* What is expected *
According to the reference text on the "Remove page" method below, what is the default value of the pageOffset parameter?

* Passage shown *
= = =

Remove page

Removes pages that match the specified text.

Parameters

keyvaluedescription
type (required)removePage
match (required)Match objectSensible removes the page that contain this text.
matchAllbooleanIf true, removes all pages containing the text specified by the Match parameter.
pageOffsetnumber. default: 0The zero-indexed number of the page to remove, counting from the page number of the text matched by the Match parameter.
To remove a single page offset from the first page of the document, rather than offset from matched text, specify "match": { "type": "first" }.

Examples

The following example shows removing all pages with an Appendix A header in order to extract text from Appendix B pages.

= = =

* Material provided *
and H21 moves from O9 to O5.", "unstable_mode_per_cm": "910i", "that_mode_mostly_changes": ["H4–O6", "Ge2–H4"], "free_energy_at_25_C_kJ_per_mol": {"ωB97M-V": 162.2, "PBE0-D3(BJ)": 126.4, "r²SCAN-D4": 82.9, "LC-ωPBE-D3(BJ)": 186.9, "ωB97M-V in C-PCM": 162.4}, "energy_without_thermal_terms_by_ωB97M-V_kJ_per_mol": 114.9, "centre": "Ge2", "centre's_charge": 0.72, "centre's_neighbours": [{"atoms": "Ge2–H4", "group": "H, which leaves", "length_ang": 1.672, "bond_order": 0.59, "charge": 0.02}, {"atoms": "Ge2–O1", "group": "OH", "length_ang": 1.808, "bond_order": 0.79, "charge": -0.89, "hydrogen_bonds_accepted": 0, "angle_from_the_leaving_atom": 104}, {"atoms": "Ge2–Si3", "group": "SiH₃", "length_ang": 2.405, "bond_order": 0.94, "charge": 0.43, "angle_from_the_leaving_atom": 110}, {"atoms": "Ge2–O6", "group": "OH(O)", "length_ang": 2.907, "bond_order": 0.12, "charge": -0.47, "hydrogen_bonds_accepted": 0, "angle_from_the_leaving_atom": 14}, {"atoms": "Ge2–H11", "group": "H", "length_ang": 1.54, "bond_order": 0.94, "charge": -0.07, "angle_from_the_leaving_atom": 107}], "other_changing_bonds": [{"atoms": "H4–O6", "length_ang": 1.34, "bond_order": 0.32}, {"atoms": "O5–O6", "length_ang": 1.788, "bond_order": 0.62}]}, {"point": "the products' complex", "molecules": "GeSiH₆O₂ + 4 H₂O", "free_energy_at_25_C_kJ_per_mol": {"ωB97M-V": -361.5, "PBE0-D3(BJ)": -362.4, "r²SCAN-D4": -365.6, "LC-ωPBE-D3(BJ)": -362.2, "ωB97M-V in C-PCM": -362.3}, "energy_without_thermal_terms_by_ωB97M-V_kJ_per_mol": -423.2, "centre": "Ge2", "centre's_charge": 0.99, "centre's_neighbours": [{"atoms": "Ge2–H4", "group": "H(O), which leaves", "length_ang": 2.369, "bond_order": 0, "charge": 0.38}, {"atoms": "Ge2–O1", "group": "OH", "length_ang": 1.82, "bond_order": 0.74, "charge": -0.86, "hydrogen_bonds_accepted": 1}, {"atoms": "Ge2–Si3", "group": "SiH₃", "length_ang": 2.395, "bond_order": 0.95, "charge": 0.42}, {"atoms": "Ge2–O5", "group": "OH", "length_ang": 1.821, "bond_order": 0.74, "charge": -0.86, "hydrogen_bonds_accepted": 1}, {"atoms": "Ge2–H11", "group": "H", "length_ang": 1.537, "bond_order": 0.92, "charge": -0.09}]}], "barrier": {"at_25_C_kJ_per_mol": {"ωB97M-V": 162.2, "PBE0-D3(BJ)": 126.4, "r²SCAN-D4": 82.9, "LC-ωPBE-D3(BJ)": 186.9, "ωB97M-V in C-PCM": 162.4}, "range_over_the_methods_kJ_per_mol": 104.0, "that_range_as_percent_of_ωB97M-V's_barrier": 64, "by_ωB97M-V_it_runs": "from the separate reactants to saddle 1", "its_parts_by_ωB97M-V_kJ_per_mol": {"energy_in_a_vacuum": 58.7, "the_continuum": 56.2, "zero_point_energy": -3.6, "thermal_enthalpy": -0.4, "minus_T_times_entropy": 51.4}, "the_same_rise_by_the_structures'_B3LYP-D4_kJ_per_mol": 114.3}, "rates": [{"celsius": 25, "barrier_by_ωB97M-V_kJ_per_mol": 162.2, "log10_of_the_rate_per_second_with_1_mol_per_L_of_etchant": {"ωB97M-V": -15.6, "PBE0-D3(BJ)": -9.4, "r²SCAN-D4": -1.7, "LC-ωPBE-D3(BJ)": -20.0, "ωB97M-V in C-PCM": -15.7}, "log10_of_the_dilute_rate_constant_from_the_separate_reactants_by_ωB97M-V_L_per_mol_s": -15.6}, {"celsius": 80, "barrier_by_ωB97M-V_kJ_per_mol": 172.1, "log10_of_the_rate_per_second_with_1_mol_per_L_of_etchant": {"ωB97M-V": -12.6, "PBE0-D3(BJ)": -7.3, "r²SCAN-D4": -0.9, "LC-ωPBE-D3(BJ)": -16.2, "ωB97M-V in C-PCM": -12.6}}], "net_reaction": {"about": "That bond's reaction with the neutral reagent, between separate molecules in the continuum with no explicit water, each at 1 mol/L but for water, which is pure. The path's own products may differ from these, as by taking up water. Against eight measured equilibria, ωB97M-V's net reactions are 28 kJ/mol (109%) too favourable for the four in which HF replaces a borate's OH, and 6 (47%) off on average for the rest.", "smiles": "OO + [OH][GeH2][SiH3] >> O + [OH][GeH]([OH])[SiH3]", "free_energy_at_25_C_kJ_per_mol": {"ωB97M-V": -375.3, "PBE0-D3(BJ)": -369.8, "r²SCAN-D4": -372.1, "LC-ωPBE-D3(BJ)": -375.7, "CCSD(T)": -385.5, "ωB97M-V in C-PCM": -369.8}, "energy_without_thermal_terms_by_ωB97M-V_kJ_per_mol": -392.7}, "starts_in_the_search": 8831, "doubts": ["Some of these results are doubtful; see the notes after them."], "series": ["Ge(SiH₃)–H, with H or OH on the centre, in which what changes is the number of OH groups on the centre", "GeH(SiH₃)(OH)–H with each etchant"], "structures_ang": {"the separate cluster": ["O 0.934 -1.454 -1.025", "Ge 0.444 0.295 -0.756", "Si -0.856 0.219 1.249", "H 1.469 -1.551 -1.828", "H -0.347 0.748 -2.002", "H 1.740 1.126 -0.638", "H -2.026 -0.675 1.054", "H -1.332 1.587 1.578", "H -0.026 -0.295 2.367"], "the reactants' complex": ["O 0.780 0.154 -0.091", "Ge 1.712 1.731 0.099", "Si 0.172 3.516 -0.321", "H 2.213 1.642 1.549", "O -2.249 -0.944 0.050", "O -1.680 -0.053 1.032", "O 1.421 -2.329 0.792", "O -0.820 -0.285 -2.257", "O -1.148 -3.245 0.809", "H 0.387 0.039 -0.992", "H 2.893 1.667 -0.891", "H -0.931 3.460 0.671", "H -0.389 3.370 -1.688", "H 0.869 4.823 -0.211", "H -1.905 -1.841 0.342", "H -0.754 0.084 0.690", "H 1.264 -1.394 0.499", "H 1.828 -2.255 1.668", "H -0.630 -1.079 -2.778", "H -1.440 -0.583 -1.552", "H -0.195 -2.972 0.871", "H -1.398 -3.504 1.709"], "saddle 1": ["O -1.397 -0.207 1.891", "Ge 0.380 -0.183 2.220", "Si 1.271 2.050 2.173", "H 1.044 -1.079 0.975", "O 0.989 -2.078 -1.989", "O 1.013 -1.478 -0.304", "O -1.776 0.733 -0.683", "O 0.897 1.058 -1.158", "O -1.637 -1.463 -2.258", "H -1.601 0.184 1.008", "H 0.541 -1.024 3.501", "H 2.646 2.022 1.620", "H 0.386 2.891 1.335", "H 1.300 2.578 3.561", "H 1.126 -3.011 -1.755", "H 1.026 -0.535 -0.654", "H -2.509 1.310 -0.945", "H -1.830 -0.071 -1.268", "H 1.058 1.137 -2.111", "H -0.082 1.130 -1.054", "H -0.687 -1.751 -2.172", "H -2.159 -2.212 -1.933"], "the products' complex": ["O 1.279 0.335 0.861", "Ge -0.301 -0.448 1.312", "Si -0.175 -2.834 1.155", "H -1.665 1.031 0.061", "O -1.509 0.051 0.045", "O -0.546 -0.609 -2.417", "O 2.043 -0.751 -1.536", "O 0.948 3.023 0.562", "O -1.728 2.777 0.044", "H 1.637 -0.056 0.022", "H -0.666 0.238 2.638", "H -1.457 -3.420 1.616", "H 0.937 -3.316 2.010", "H 0.073 -3.204 -0.259", "H -0.968 -0.381 -1.549", "H -0.945 -1.452 -2.679", "H 2.305 -1.679 -1.437", "H 1.130 -0.780 -1.922", "H 1.454 3.321 -0.210", "H 1.144 2.054 0.644", "H -2.215 3.139 0.800", "H -0.774 2.961 0.238"]}, "notes_on_the_results": {"doubts": ["The structures' own method gives a barrier 48 kJ/mol lower, so ωB97M-V's own saddle may lie elsewhere."]}, "run_times": ["search by a learned potential (OrbMol-v2) plus a model of solvation, 2 runs (13 to 22 atoms): 121 to 1,200 s each on 16 vCPUs (AMD EPYC).", "convergence of saddles, with the descents to their ends, by B3LYP-D4 in C-PCM water, in PySCF (22 atoms): 426 s on 8 vCPUs (AMD EPYC).", "relaxation of the lowest candidates by B3LYP-D4 in C-PCM water, in PySCF, 2 runs (22 atoms): 207 to 267 s each on 8 vCPUs (AMD EPYC).", "vibrations by B3LYP-D4 in C-PCM water, in PySCF, 3 runs (22 atoms): 417 to 499 s each on 16 vCPUs (AMD EPYC).", "search by a learned potential (OrbMol-v2) plus a model of solvation, 4 runs (3 to 10 atoms): 10 to 291 s each on 4 vCPUs (AMD EPYC).", "relaxation of the lowest candidates by B3LYP-D4 in C-PCM water, in PySCF, 5 runs (3 to 13 atoms): 17 to 130 s each on 4 vCPUs (AMD EPYC).", "vibrations by B3LYP-D4 in C-PCM water, in PySCF, 5 runs (3 to 13 atoms): 7 to 184 s each on 4 vCPUs (AMD EPYC, Intel Xeon).", "def2-TZVPD single points in PySCF, in four functionals in SMD water, and in ωB97M-V also in C-PCM and a vacuum, 8 runs (3 to 22 atoms): 18 to 830 s each on 4 vCPUs (AMD EPYC, Intel Xeon)."]}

= = =

* Your response *
0